[edit]
ML-NCA: Multi-label Neighbourhood Component Analysis
Proceedings of the Third International Workshop on Learning with Imbalanced Domains: Theory and Applications, PMLR 154:35-48, 2021.
Abstract
In multi-label classification, a datapoint can be assigned to more than one class simultaneously. Input space transformation methods can be used to transform the input space so that classification algorithms can perform better. Although existing algorithms used in binary or multi-class classifications can be used with multi-label datasets, this leads to one transformation per label and hence is very costly. Also, considering each label independently ignores consideration of any label associations in the transformation process which is a missed opportunity. In this work, a new input space transformation algorithm, Multi-label Neighbourhood Component Analysis (ML-NCA), is proposed. ML-NCA performs one single linear transformation of the input space in a supervised fashion, that transforms to a space in which $k$ nearest-neighbour based algorithms are expected to perform well.
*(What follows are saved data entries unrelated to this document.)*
| Formula | Space group | Functional | Remark | Result |
|---|---|---|---|---|
| AgCdSn | I4mm | PET-MAD-S 1.6 (machine-learned potential) | - | C11 83.16 GPa; C12 51.29 GPa; C13 48.35 GPa; C33 84.03 GPa; C44 -25.34 GPa |
| NNbTa | P-3m1, No. 164 | PET-MAD-S 1.6 (machine-learned potential) | - | C11 361.6 GPa; C12 153.1 GPa; C13 173.4 GPa; C33 386.8 GPa; C44 19.03 GPa |
| HgS2Sn | P3m1, No. 156 | PET-OMAD-S (machine-learned potential) | doubtful: it relaxed to a cell whose proportions differ from the given one's by over 8% | C11 76.63 GPa; C12 21.58 GPa; C13 5.22 GPa; C33 21.42 GPa; C44 -2.26 GPa |
| Au6Cu | P4/mmm | SevenNet-l3i5 (machine-learned potential) | - | C11 122.6 GPa; C12 129.2 GPa; C13 105.8 GPa; C33 140.9 GPa; C44 31.03 GPa |
| F6SnSr | R-3m, No. 166 | SevenNet-0 (machine-learned potential) | doubtful: the cell is unstable against strain in DFT | C11 55.93 GPa; C12 76.06 GPa; C13 37.89 GPa; C33 104.8 GPa; C44 7.37 GPa |
| HfInZn | P4/nmm | PET-MAD-S 1.6 (machine-learned potential) | doubtful: the cell is unstable against strain in DFT | C11 106.9 GPa; C12 40.37 GPa; C13 57.53 GPa; C33 80.57 GPa; C44 -35.50 GPa |
| Na2BiIO6 | Fm-3m | DFT-PBEsol | doubtful: the cell is unstable against strain in DFT | C11 264.8 GPa; C12 45.66 GPa; C44 -102.2 GPa |
| Ba2CdNi | R3m, No. 160 | PET-OMat-S (machine-learned potential) | - | C11 29.78 GPa; C12 20.97 GPa; C13 6.56 GPa; C33 15.85 GPa; C44 -1.27 GPa |
| GaPt2Si | P4/mmm, No. 123 | PET-OMat-S (machine-learned potential) | - | C11 177.2 GPa; C12 169.7 GPa; C13 118.3 GPa; C33 153.9 GPa; C44 -95.41 GPa |
| BrNaO2Sr2 | R-3m, No. 166 | DFT-PBEsol | - | C11 81.25 GPa; C12 35.15 GPa; C13 26.35 GPa; C33 93.36 GPa; C44 0.26 GPa |
| CuIrPdTi | F-43m, No. 216 | PET-OMAD-S (machine-learned potential) | - | C11 188.3 GPa; C12 218.3 GPa; C44 113.5 GPa |
| HfNb8 | I4/mmm, No. 139 | SevenNet-0 (machine-learned potential) | - | C11 188.8 GPa; C12 141.3 GPa; C13 144.0 GPa; C33 196.8 GPa; C44 -1.80 GPa |
| CuNb4Sc | P4/mmm, No. 123 | DFT-PBEsol | doubtful: the cell is unstable against strain in DFT | C11 210.3 GPa; C12 111.9 GPa; C13 107.4 GPa; C33 232.3 GPa; C44 36.52 GPa |
| BaGaPt4 | F-43m, No. 216 | PET-OMat-S (machine-learned potential) | doubtful: the cell is unstable against strain in DFT | C11 162.6 GPa; C12 94.26 GPa; C44 -226.6 GPa |
| AlMnNiPt | F-43m, No. 216 | DFT-PBEsol | doubtful: the cell is unstable against strain in DFT | C11 171.3 GPa; C12 195.8 GPa; C44 105.5 GPa |
| VNb2 | P-3m1 | PET-OMat-S (machine-learned potential) | - | C11 177.2 GPa; C12 167.1 GPa; C13 152.1 GPa; C33 194.7 GPa; C44 24.53 GPa |
| CdHg2SnTe4 | I-4, No. 82 | DFT-PBEsol | doubtful: the cell is unstable against strain in DFT | C11 42.28 GPa; C12 35.00 GPa; C13 34.03 GPa; C33 44.02 GPa; C44 -14.02 GPa |
| Al2CuNi | Fm-3m, No. 225 | EAM (force field) | - | C11 57.94 GPa; C12 66.11 GPa; C44 55.95 GPa |
| TiNb2AlC3 | R3m | DFT-PBEsol | doubtful: the cell is unstable against strain in DFT | C11 368.9 GPa; C12 169.5 GPa; C13 121.1 GPa; C33 303.4 GPa; C44 -231.2 GPa |
| FeGeMn2 | F-43m, No. 216 | HSE12 | doubtful | C11 -43.41 GPa; C12 95.68 GPa; C44 40.72 GPa |
| VTl2F4 | I4/mmm | HISS | - | C11 106.8 GPa; C12 26.98 GPa; C13 26.53 GPa; C33 54.32 GPa; C44 -6.81 GPa; largest atomic spin magnetic moment 2.447 Bohr magnetons |
| ZrV4W | F-43m | SevenNet-l3i5 (machine-learned potential) | - | C11 198.1 GPa; C12 175.9 GPa; C44 -23.47 GPa |
| AlCu2Pt | F-43m, No. 216 | SevenNet-0 (machine-learned potential) | - | C11 150.8 GPa; C12 172.6 GPa; C44 58.52 GPa |
| Na2SbSe4Tl | I-42m, No. 121 | PET-OMat-S (machine-learned potential) | - | C11 35.71 GPa; C12 12.72 GPa; C13 11.71 GPa; C33 18.21 GPa; C44 4.70 GPa |
| Pb6S3Se2Te | P3m1, No. 156 | MACE-MPA-0 (machine-learned potential) | - | C11 34.93 GPa; C12 39.44 GPa; C13 15.11 GPa; C33 44.33 GPa; C44 8.05 GPa |
| BaHfS3 | R-3c, No. 167 | MACE-MPA-0 (machine-learned potential) | - | C11 86.98 GPa; C12 88.18 GPa; C13 47.90 GPa; C33 103.1 GPa; C44 -28.63 GPa |
| Cu2MoRh | P4/mmm, No. 123 | DFT-PBEsol | doubtful: the cell is unstable against strain in DFT | C11 305.8 GPa; C12 200.8 GPa; C13 202.6 GPa; C33 225.8 GPa; C44 98.95 GPa |
| InLaN4Sc2 | I4/mmm, No. 139 | PET-OMAD-S (machine-learned potential) | doubtful: the cell is unstable against strain in DFT | C11 248.2 GPa; C12 114.2 GPa; C13 136.6 GPa; C33 321.6 GPa; C44 -80.70 GPa |
| Sr2GaO4 | I4/mmm | HSE12s | - | C11 188.8 GPa; C12 75.70 GPa; C13 84.73 GPa; C33 239.0 GPa; C44 -30.68 GPa |
| Nb2Pt2Sr | I4/mmm, No. 139 | DFT-PBEsol | doubtful: the cell is unstable against strain in DFT | C11 155.8 GPa; C12 86.61 GPa; C13 122.4 GPa; C33 178.9 GPa; C44 -38.54 GPa |
| FeGe3Mn4 | P4/mmm, No. 123 | PET-OMat-S (machine-learned potential) | - | C11 67.09 GPa; C12 72.12 GPa; C13 62.07 GPa; C33 191.2 GPa; C44 12.34 GPa |
| Ta5Zn | P-62m, No. 189 | PET-MAD-S 1.6 (machine-learned potential) | - | C11 68.19 GPa; C12 317.4 GPa; C13 103.6 GPa; C33 251.7 GPa; C44 23.13 GPa |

ML-NCA considers all the labels together while finding the single transformation of the input space, therefore omitting the need for per-label transformations. This also implicitly takes advantage of label associations. An extensive set of experiments and detailed analysis demonstrate that the transformation found by ML-NCA is able to significantly improve the performance of multi-label-specific $k$ nearest neighbour algorithms.